By segmenting the characters this way you identify both a maturity path over time. This has an added benefit of creating specific gateways for people to engage with your site directly. Every “New Customer” has the potential to become a “Loyal Customer” and no longer has the need to be on-boarded.

We like to give these Characters names that stick in our minds. So, we might call the two above “New Nancy,” and “Loyal Leon.”

Identify the Plots

These are the journeys customers take within your site. There is always the greater customer journey of how they arrived on your site, but the canvas only looks at tasks within your site.

These should be phrased around an activity with an outcome-oriented feel. We want these to read from the customer’s perspective instead of as business goals. So, well-written plots would be “Learn more about product X,” or “Order a sample,” instead of, “Increase leads through the contact form.” 

Think of these journeys as the intent a customer has in mind when coming to the site as well as what the business would want them to accomplish. You may generate dozens of plots; however it is good reduce them to the most critical to focus on . You can do this through customer research as well as prioritising them with your stakeholder.

We aren’t interested in the details of how they accomplish the journey yet.

Identify the Conflicts

Lights, camera, action!

Conflicts are the highest moment of tension for customers, and for the success of your site.

Now we move to our working area of the canvas.

For every plot, put a character under it. Now ask the question the character would ask when confronted with this plot.
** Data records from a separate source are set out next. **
{"compound": "FeLiAs", "space_group": "P4/nmm", "system": "neutral iron vacancy defect, 24 atoms per supercell", "method": "DFT (PBEsol)", "mean outward displacement of first-shell atoms from the defect site [Å]": -0.092, "maximum atomic displacement in the host lattice [Å]": 0.131}
{"compound": "LiCaN", "space_group": "Pnma", "system": "neutral Ca vacancy, 24-atom cell", "method": "DFT (r2SCAN)", "mean outward displacement of first-shell atoms from the defect site [Å]": -0.411, "maximum atomic displacement in the host lattice [Å]": 2.297}
{"compound": "NbP", "space_group": "I4_1md", "system": "neutral niobium vacancy defect, (001)-oriented, in-plane biaxial strain of +1%, supercell size 36 atoms", "method": "DFT (PBEsol)", "mean outward displacement of first-shell atoms from the defect site [Å]": -0.032, "maximum atomic displacement in the host lattice [Å]": 0.083}
{"compound": "AlGa2As3", "space_group": "P3m1", "system": "neutral antisite arsenic on the aluminum sublattice, 24 atoms per supercell", "method": "DFT (PBEsol)", "mean outward displacement of first-shell atoms from the defect site [Å]": 0.108, "maximum atomic displacement in the host lattice [Å]": 0.127}
{"compound": "monoclinic NbYO4", "system": "neutral yttrium vacancy defect, 24 atoms per supercell", "method": "DFT (r2SCAN)", "mean outward displacement of first-shell atoms from the defect site [Å]": 0.160, "maximum atomic displacement in the host lattice [Å]": 0.321}
{"compound": "Cu6SeS5", "space_group": "P3m1", "system": "neutral copper vacancy defect (site 6 of 6), 36 atoms per supercell", "method": "DFT (PBE)", "mean outward displacement of first-shell atoms from the defect site [Å]": -0.017, "maximum atomic displacement in the host lattice [Å]": 0.078}
{"compound": "SnGeSi2O8", "space_group": "C2", "system": "neutral oxygen vacancy defect (site 2 of 4), 24 atoms per supercell", "method": "DFT (r2SCAN)", "mean outward displacement of first-shell atoms from the defect site [Å]": -0.292, "maximum atomic displacement in the host lattice [Å]": 0.470}
{"compound": "ordered Cd0.75Zn0.25S", "space_group": "P3m1", "system": "neutral cadmium vacancy defect (site 2 of 3), 32 atoms per supercell", "method": "DFT (PBEsol)", "mean outward displacement of first-shell atoms from the defect site [Å]": -0.160, "maximum atomic displacement in the host lattice [Å]": 0.204}
{"compound": "bulk Janus 2H-MoSSe", "system": "neutral selenium vacancy defect, 24 atoms per supercell", "method": "rev-vdW-DF2", "mean outward displacement of first-shell atoms from the defect site [Å]": -0.043, "maximum atomic displacement in the host lattice [Å]": 0.050}
{"compound": "Ti3NbO8", "space_group": "P2/m", "system": "neutral oxygen vacancy defect (site 1 of 4), 24 atoms per supercell", "method": "DFT (PBE)", "mean outward displacement of first-shell atoms from the defect site [Å]": 0.282, "maximum atomic displacement in the host lattice [Å]": 0.444}
{"compound": "ordered AlP0.2As0.8", "space_group": "R3m", "system": "neutral arsenic vacancy defect (site 1 of 4), 40 atoms per supercell", "method": "DFT (PBEsol)", "mean outward displacement of first-shell atoms from the defect site [Å]": -0.250, "maximum atomic displacement in the host lattice [Å]": 0.530}
{"compound": "SnMg3", "space_group": "P6_3/mmc", "system": "neutral tin vacancy defect, 24 atoms per supercell", "method": "DFT (r2SCAN)", "mean outward displacement of first-shell atoms from the defect site [Å]": -0.027, "maximum atomic displacement in the host lattice [Å]": 0.051}
{"compound": "hexagonal GeO2", "system": "neutral germanium vacancy defect, 27 atoms per supercell", "method": "DFT (PBEsol)", "mean outward displacement of first-shell atoms from the defect site [Å]": -0.210, "maximum atomic displacement in the host lattice [Å]": 0.625}
{"compound": "spinel CdIn2O4", "space_group": "Fd-3m", "system": "neutral In vacancy, 28-atom cell", "method": "DFT (PBE)", "mean outward displacement of first-shell atoms from the defect site [Å]": 0.250, "maximum atomic displacement in the host lattice [Å]": 0.274}
{"compound": "Al2GaAs3", "space_group": "P3m1", "system": "neutral aluminum vacancy defect (site 2 of 2), 24 atoms per supercell", "method": "DFT (PBEsol)", "mean outward displacement of first-shell atoms from the defect site [Å]": -0.223, "maximum atomic displacement in the host lattice [Å]": 0.315}
{"compound": "ordered In0.5Ga0.5Sb", "space_group": "P3m1", "system": "neutral antisite gallium on the indium sublattice (site 2 of 3), 36 atoms per supercell", "method": "DFT-LDA", "mean outward displacement of first-shell atoms from the defect site [Å]": -0.129, "maximum atomic displacement in the host lattice [Å]": 0.142}
{"compound": "CuCaF4", "space_group": "I4/mcm", "system": "neutral copper vacancy defect, 24 atoms per supercell", "method": "DFT (PBE)", "mean outward displacement of first-shell atoms from the defect site [Å]": 0.299, "maximum atomic displacement in the host lattice [Å]": 0.310}
{"compound": "TiWSe4", "space_group": "P-6m2", "system": "neutral selenium vacancy defect (next to 3 Ti), 24 atoms per supercell", "method": "rev-vdW-DF2", "mean outward displacement of first-shell atoms from the defect site [Å]": 0.274, "maximum atomic displacement in the host lattice [Å]": 0.715}
{"compound": "AlInScN3", "space_group": "P3m1", "system": "neutral nitrogen vacancy defect (next to 3 Al and 3 In), 24 atoms per supercell", "method": "DFT-LDA", "mean outward displacement of first-shell atoms from the defect site [Å]": 0.033, "maximum atomic displacement in the host lattice [Å]": 0.142}
{"compound": "AlGaMgSe4", "space_group": "I-4", "system": "neutral antisite gallium on the aluminum sublattice, 35 atoms per supercell", "method": "DFT (PBEsol)", "mean outward displacement of first-shell atoms from the defect site [Å]": 0.018, "maximum atomic displacement in the host lattice [Å]": 0.029}
{"compound": "Al4As2PSb", "space_group": "Pm", "system": "neutral phosphorus vacancy defect, 32 atoms per supercell", "method": "DFT (PBE)", "mean outward displacement of first-shell atoms from the defect site [Å]": -0.148, "maximum atomic displacement in the host lattice [Å]": 0.731}
{"compound": "ordered Mg0.8Cd0.2Se", "space_group": "Cm", "system": "neutral selenium vacancy defect (site 1 of 5), 30 atoms per supercell", "method": "DFT (r2SCAN)", "mean outward displacement of first-shell atoms from the defect site [Å]": -0.295, "maximum atomic displacement in the host lattice [Å]": 0.908}
{"compound": "LT-PtTiGe", "system": "neutral antisite titanium on the platinum sublattice, 48 atoms per supercell", "method": "DFT (PBEsol)", "mean outward displacement of first-shell atoms from the defect site [Å]": 0.008, "maximum atomic displacement in the host lattice [Å]": 0.041}
{"compound": "ordered Mg0.5Zn0.5O", "space_group": "P3m1", "system": "neutral magnesium vacancy defect, 36 atoms per supercell", "method": "DFT (PBEsol)", "mean outward displacement of first-shell atoms from the defect site [Å]": 0.225, "maximum atomic displacement in the host lattice [Å]": 0.332}
{"compound": "γ-InSe", "space_group": "R3m", "system": "neutral selenium vacancy defect (site 2 of 2), 28 atoms per supercell", "method": "r2SCAN+D3(BJ)", "mean outward displacement of first-shell atoms from the defect site [Å]": -0.316, "maximum atomic displacement in the host lattice [Å]": 0.362}
{"compound": "C49 TiSi2", "space_group": "Cmcm", "system": "neutral Si vacancy (8-fold site), 30-atom cell", "method": "DFT (PBEsol)", "mean outward displacement of first-shell atoms from the defect site [Å]": -0.032, "maximum atomic displacement in the host lattice [Å]": 0.123}
{"compound": "MoSi4C5", "space_group": "P3m1", "system": "neutral carbon vacancy defect (site 3 of 5), 40 atoms per supercell", "method": "DFT (PBEsol)", "mean outward displacement of first-shell atoms from the defect site [Å]": 0.056, "maximum atomic displacement in the host lattice [Å]": 0.078}
{"compound": "InGaAl2O6", "space_group": "Cm", "system": "neutral O vacancy (next to 2 Al and 1 Ga), 30-atom cell", "method": "DFT (PBE)", "mean outward displacement of first-shell atoms from the defect site [Å]": -0.016, "maximum atomic displacement in the host lattice [Å]": 0.428}
{"compound": "Zr2PbBaO6", "space_group": "Amm2", "system": "neutral oxygen vacancy defect (3-fold site), 30 atoms per supercell", "method": "DFT (PBEsol)", "mean outward displacement of first-shell atoms from the defect site [Å]": 0.005, "maximum atomic displacement in the host lattice [Å]": 0.342}
{"compound": "ordered PdTe0.5Se1.5", "space_group": "Pc", "system": "neutral palladium vacancy defect (next to 4 Se and 2 Te), 24 atoms per supercell", "method": "rev-vdW-DF2", "mean outward displacement of first-shell atoms from the defect site [Å]": -0.024, "maximum atomic displacement in the host lattice [Å]": 0.106}
{"compound": "L12 SnPd3", "system": "neutral antisite tin on the palladium sublattice, 32 atoms per supercell", "method": "DFT (PBE)", "mean outward displacement of first-shell atoms from the defect site [Å]": 0.026, "maximum atomic displacement in the host lattice [Å]": 0.179}
{"compound": "Ba-122 (Fe2BaAs2)", "system": "neutral barium vacancy defect, 25 atoms per supercell", "method": "DFT (PBE)", "remark": "doubtful", "mean outward displacement of first-shell atoms from the defect site [Å]": -0.024, "maximum atomic displacement in the host lattice [Å]": 0.165}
* Cl6 Cs1 V1 (F4̄3m, No. 216): evGW@r2SCAN calculated band gap 4.97 eV
* BiInTe3 (R3m): DFT (PBEsol) energy of formation -0.02 eV per atom
* Ag5GaAs (P4/mmm): TPSS reflectance at 589 nm 59.58 %, refractive index at 589 nm 1.821, extinction coefficient at 589 nm 3.172, refractive index at 193 nm 1.032, extinction coefficient at 193 nm 1.585
* Hf1 Ir1 Sn1 (Pnma, No. 62): HSE06 hybrid DFT (remark: doubtful: it includes the strain energy of another functional's geometry) energy of formation -0.68 eV per atom
* Nb3Ru4In (R-3m), +1.5% biaxial strain in the (0001) plane: optB86b-vdW density of states within about 0.2 eV of the Fermi level 1.122 states/eV per atom
* Ag2 Nb3 (P6₃/mmc, No. 194): HSE06 hybrid DFT volume 20.4 Å³ per atom
* Co1 Pt1 (P3̄m1, No. 164): DFT (PBEsol) volume 13.1 Å³ per atom [expt.: Co1 Pt1 (P4/mmm): volume 13.34 Å³/atom (diffraction)]
* Fe2Co5Ni (I4/mmm), -3% uniaxial strain along [001]: PBEsol+DMFT largest lasting moment of a d shell in the paramagnet 1.889 μB, largest instantaneous moment of a d shell 2.405 μB
* Mg1 O2 Zn1 (R3m, No. 160): DFT-LDA energy of formation -2.34 eV per atom
* tetramanganese nitride (Mn₄N) (Pm3̄m, No. 221): r2SCAN meta-GGA (remark: doubtful) volume 12.6 Å³ per atom [expt.: volume 11.57 Å³/atom (diffraction)]
* Mn1 Rb1 Se2 (C2/c, No. 15): SevenNet-0 (machine-learned potential) shear modulus (Hill average) 4.82 GPa, Young's modulus (Hill average) 12.48 GPa, highest zone-centre vibration of the computed cell 248.2 cm⁻¹, Poisson's ratio (Hill average) 0.294, longitudinal speed of sound in a polycrystal 2.060 km/s, transverse speed of sound in a polycrystal 1.113 km/s
* aluminium tantalate (AlTaO₄) (Cmcm, No. 63): r2SCAN meta-GGA shear modulus (Hill average) 53.25 GPa, Young's modulus (Hill average) 136.9 GPa, Poisson's ratio (Hill average) 0.285, longitudinal speed of sound in a polycrystal 5.272 km/s, transverse speed of sound in a polycrystal 2.890 km/s
* GeSi2O6 (C222), +1.6% biaxial strain in the (001) plane: DFT (PBEsol) mean electron mass 0.54 electron masses
* BeSiAs2 (Amm2): r2SCAN meta-GGA bulk modulus 81 GPa
* Ag1 Cs3 H4 (Imm2, No. 44): DFT-LDA calculated smallest direct gap 1.989 eV
* Pt2 Ta1 Ti5 (P4̄m2, No. 115): EAM (force field) shear modulus (Hill average) 31.93 GPa, Young's modulus (Hill average) 89.08 GPa, elastic constant C11 252.9 GPa, elastic constant C12 86.76 GPa, elastic constant C13 83.81 GPa, elastic constant C33 255.3 GPa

A “New Customer” placed in the plot of “Learn more about product X” will ask a number of things, including, “How much does it cost?” “Where is it on the site?”

Immediately, you will notice the questions the characters are asking for a single plot are different. If they aren’t different, then either your personas are not unique enough, or you only need to solve for the one conflict and you will get both resolved.

You may have these conflicts as part of earlier customer research. That’s great. The more direct feedback you can get, the stronger your solution. But don’t discount the value in thinking ahead of the need as well. Identifying conflicts from internal people who deal with customers is also a great way to quickly ground yourself in the customer’s needs.

Designing an experience by resolving conflicts

Now we get to start exploring possibilities for our new experience.

For every character-plot-conflict pair, create ways to resolve that conflict. For example, if New Nancy is in a plot of “Learn about product X” and one of her critical conflicts is “How reliable is product X?” you might come up with these resolutions:

  • Show photos of the product after 5-years of use
  • Show customer testimonials
  • Demonstrate the quality of the product materials
  •  Give a 1-year guarantee
  • And so on…

You may come up with several viable ideas but may need to pick only one to move forward with. You might see there are ways to combine a couple of individual ideas into one elegant idea (such as showing customer testimonials which include photos of their product).

As you solve for each character-plot-conflict, you may find that the resolution of one set applies equally as well to another set (or more). These become strong candidates to move forward since they may solve even more universal needs you can’t anticipate at this time.

Tying it all together

One output of the Storytelling Canvas is a site architecture, or experience map. Or you might jump right in with designing the visual experience with content and layout. Whatever you might call it, you want to bring together the common conflict resolutions into a logical and approachable navigation scheme.

You may find that beyond a site structure, some of your resolutions speak to one specific portion of a screen. This informs the Content Strategy which in turn can provide a distinct purpose for every page or snippet of content.

In the end we can only hope that Shakespeare might endorse our approach, “All the world’s a stage, And all the men and women merely players; They have their exits and their entrances, And one man in his time plays many parts.”

Stories are the fabric of our lives. It’s about time we leverage their power as a business tool and make a meaningful connection with our customers.